New Delhi, Aug 21 (IANS) The liquidity crisis in the lending major IL&FS and its group companies such as IFIN is something the erstwhile management itself created and should have been aware of the dire consequences of their blatant financial mismanagement.
A report prepared by Grant Thornton shows that IL&FS Financial Services (IFIN) on the behest of its Committee of Directors continued lending to companies which were under financial stress and not in a position to repay loans, despite warnings from an the company’s ASF (Asset and Structure Finance) team.
“We have indentified 73 instances amounting to Rs 9,193 crore where loans were sanctioned and approved by the CoD (Committee of Directors) even after the adverse remarks or recommendations by the ASF team.
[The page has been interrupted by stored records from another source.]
{"formula": "magnesium-doped HfO2 in the polar Pca2_1 phase, Mg on 3.12% of cation sites with compensating V_O on 1.56% of O sites", "case": "(111) film at +1% biaxial strain, one quasi-random Hf31MgO63 cell, single domain, axis 1 the long one and 3 along the polarization as counted from fluorite", "xc": "DFT-r2SCAN", "remark": "not checked against measurements", "elastic tensor component C44 [GPa]": 86, "elastic tensor component C55 [GPa]": 74, "elastic tensor component C66 [GPa]": 116}
{"formula": "polar orthorhombic (Pca21) Hf0.5Zr0.5O2", "case": "(111) film at -1% biaxial strain, one quasi-random Hf16Zr16O64 cell, single domain, axis 1 the long one and 3 along the polarization as counted from fluorite", "xc": "DFT-PBEsol", "remark": "not checked against measurements", "elastic tensor component C44 [GPa]": 88, "elastic tensor component C55 [GPa]": 94, "elastic tensor component C66 [GPa]": 133}
{"formula": "gadolinium-doped HfO2 in the polar Pca2_1 phase, Gd on 12.5% of cation sites with compensating V_O on 3.12% of O sites", "case": "(001) film at 0% biaxial strain, one quasi-random Hf28Gd4O62 cell, single domain, axis 1 the long one and 3 along the polarization as counted from fluorite", "xc": "DFT (LDA)", "remark": "not checked against measurements", "elastic tensor component C44 [GPa]": 78, "elastic tensor component C55 [GPa]": 67, "elastic tensor component C66 [GPa]": 106}
{"formula": "ferroelectric orthorhombic (Pca2_1) Hf0.5Zr0.5O2 with 1.56% uncompensated oxygen vacancies (per O site)", "case": "(111) film at +2% biaxial strain, one quasi-random Hf16Zr16O63 cell, single domain, axis 1 the long one and 3 along the polarization as counted from fluorite", "xc": "r2SCAN+rVV10", "remark": "not checked against measurements", "elastic tensor component C44 [GPa]": 86, "elastic tensor component C55 [GPa]": 75, "elastic tensor component C66 [GPa]": 117}
{"formula": "cobalt-doped HfO2 in the polar Pca2_1 phase, Co on 6.25% of cation sites with compensating V_O on 3.12% of O sites", "case": "stress-free, one quasi-random Hf30Co2O62 cell, single domain, axis 1 the long one and 3 along the polarization as counted from fluorite", "xc": "DFT-HSE06", "remark": "not checked against measurements", "elastic tensor component C44 [GPa]": 85, "elastic tensor component C55 [GPa]": 73, "elastic tensor component C66 [GPa]": 112}
{"formula": "Pca2₁ HfO2 with 6.25% Ce on the cation sites", "case": "(001) film at -1% biaxial strain, one quasi-random Hf30Ce2O64 cell, single domain, axis 1 the long one and 3 along the polarization as counted from fluorite", "xc": "DFT (LDA)", "remark": "not checked against measurements", "elastic tensor component C44 [GPa]": 95, "elastic tensor component C55 [GPa]": 100, "elastic tensor component C66 [GPa]": 144}
{"formula": "polar orthorhombic (Pca21) Hf0.5Zr0.5O2 with Sr on 3.12% of the cation sites and compensating vacancies on 1.56% of the O sites", "case": "(111) film at +1% biaxial strain, one quasi-random Zr16Hf15SrO63 cell, single domain, axis 1 the long one and 3 along the polarization as counted from fluorite", "xc": "r2SCAN+rVV10", "remark": "not checked against measurements", "elastic tensor component C44 [GPa]": 86, "elastic tensor component C55 [GPa]": 78, "elastic tensor component C66 [GPa]": 112}
{"formula": "chromium-doped HfO2 in the polar Pca2_1 phase, Cr on 12.5% of cation sites with compensating V_O on 3.12% of O sites", "case": "stress-free, one quasi-random Hf28Cr4O62 cell, single domain, axis 1 the long one and 3 along the polarization as counted from fluorite", "xc": "DFT-HSE06", "remark": "not checked against measurements", "elastic tensor component C44 [GPa]": 82, "elastic tensor component C55 [GPa]": 69, "elastic tensor component C66 [GPa]": 105}
{"formula": "yttrium- and gallium-doped Pca2_1 Hf0.5Zr0.5O2 with the two dopants on 6.25% and 6.25% of the cation sites respectively and 3.12% of the O sites vacant for charge compensation", "case": "stress-free, one quasi-random Hf14Zr14Y2Ga2O62 cell, single domain, axis 1 the long one and 3 along the polarization as counted from fluorite", "xc": "DFT (LDA)", "remark": "not checked against measurements", "elastic tensor component C44 [GPa]": 73, "elastic tensor component C55 [GPa]": 54, "elastic tensor component C66 [GPa]": 101}
{"formula": "polar orthorhombic (Pca21) HfO2 with La on 12.5% of the cation sites and compensating vacancies on 3.12% of the O sites", "case": "(001) film at 0% biaxial strain, one quasi-random Hf28La4O62 cell, single domain, axis 1 the long one and 3 along the polarization as counted from fluorite", "xc": "DFT-r2SCAN", "remark": "not checked against measurements", "elastic tensor component C44 [GPa]": 76, "elastic tensor component C55 [GPa]": 58, "elastic tensor component C66 [GPa]": 82}
{"formula": "polar orthorhombic (Pca21) HfO2", "case": "(001) film at -2% biaxial strain, single domain, axis 1 the long one and 3 along the polarization as counted from fluorite", "xc": "DFT-PBEsol", "remark": "not checked against measurements", "elastic tensor component C44 [GPa]": 95, "elastic tensor component C55 [GPa]": 105, "elastic tensor component C66 [GPa]": 152}
{"formula": "polar orthorhombic (Pca21) ZrO2 with Y on 12.5% of the cation sites, Ge on 6.25% of the cation sites and compensating vacancies on 3.12% of the O sites", "case": "stress-free, one quasi-random Zr26Y4Ge2O62 cell, single domain, axis 1 the long one and 3 along the polarization as counted from fluorite", "xc": "DFT (LDA)", "remark": "not checked against measurements; the polar phase is strongly distorted", "elastic tensor component C44 [GPa]": 60, "elastic tensor component C55 [GPa]": 61, "elastic tensor component C66 [GPa]": 82}
{"formula": "polar orthorhombic (Pca21) ZrO2 with Y on 6.25% of the cation sites and compensating vacancies on 1.56% of the O sites, with the dopants filling adjacent cation planes in turn, normal to the polar phase's b axis", "case": "stress-free, Zr30Y2O63 cell, single domain, axis 1 the long one and 3 along the polarization as counted from fluorite", "xc": "DFT-PBEsol", "remark": "not checked against measurements", "elastic tensor component C44 [GPa]": 76, "elastic tensor component C55 [GPa]": 72, "elastic tensor component C66 [GPa]": 107}
{"formula": "aluminum- and titanium-doped Pca2_1 Hf0.5Zr0.5O2 with the two dopants on 12.5% and 6.25% of the cation sites respectively and 3.12% of the O sites vacant for charge compensation", "case": "stress-free, one quasi-random Hf13Zr13Al4Ti2O62 cell, single domain, axis 1 the long one and 3 along the polarization as counted from fluorite", "xc": "DFT (LDA)", "remark": "not checked against measurements; a more distorted form of the stress-free polar phase is lower", "elastic tensor component C44 [GPa]": 69, "elastic tensor component C55 [GPa]": 55, "elastic tensor component C66 [GPa]": 67}
{"formula": "samarium-doped HfO2 in the polar Pca2_1 phase, Sm on 6.25% of cation sites with compensating V_O on 1.56% of O sites", "case": "stress-free, one quasi-random Hf30Sm2O63 cell, single domain, axis 1 the long one and 3 along the polarization as counted from fluorite", "xc": "DFT-r2SCAN", "remark": "not checked against measurements", "elastic tensor component C44 [GPa]": 90, "elastic tensor component C55 [GPa]": 79, "elastic tensor component C66 [GPa]": 118}
{"formula": "polar orthorhombic (Pca21) ZrO2 with Ba on 3.12% of the cation sites and compensating vacancies on 1.56% of the O sites", "case": "(001) film at -3% biaxial strain, one quasi-random Zr31BaO63 cell, single domain, axis 1 the long one and 3 along the polarization as counted from fluorite", "xc": "DFT (LDA)", "remark": "not checked against measurements", "elastic tensor component C44 [GPa]": 87, "elastic tensor component C55 [GPa]": 97, "elastic tensor component C66 [GPa]": 138}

The outstanding amount as on September 30, 2018 of loans sanctioned to such entities amounts to Rs 6,230 crore,” said the report.
Further, out of the 73 instances, 46 instances amounting to Rs 5,544 crore were such, where either the loans sanctioned to such parties have become non-performing assets (NPA) or have been written off from the books of accounts of IFIN.
“Hence, it appears that loans were sanctioned by the CoD even when it was highlighted to them that the companies are under stress and doubts were raised about their ability to repay the loan.”
Citing the RBI inspection report for the financial year 2018, issued on March 22, 2019, Grant Thornton said that there were “serious deficiencies” in the credit appraisal process. Further the RBI report also noted that the loans were sanctioned overlooking the creditworthiness of the borrowers, it said.
“Also, evergreening of loans were noted by RBI,” it added.
The report cited the example of loan sanctioned to an Era group company named ‘Dev Rishabh Real Estate Private Ltd’. IFIN sanctioned a loan of Rs 175 crore to the company on March 28, 2017.
A review of the Credit Approval Memorandum (CAM) by Grant Thornton showed that the ASF team had adversely commented on borrower and said: “The Era group is facing overall liquidity issues and there have been issues in the repayments of loans to IFIN and other lenders.”
“Loans provided to two of the group companies of Era i.e. Adel Landmarks Ltd and Hi-Point Invesment and Finance Private Ltd had become NPA since July 30, 2016 and August 30, 2016 respectively,” it added among other comments.
The Grant Thornton’s report said that as on September 30, 2018, Rs 117 crore is outstanding against the loan provided to Dev Rishabh Real Estate Private Ltd and the total amount outstanding for Era group is Rs 294 crore.
All the loans to Era group have become NPA as on September 30, 2018, the report noted.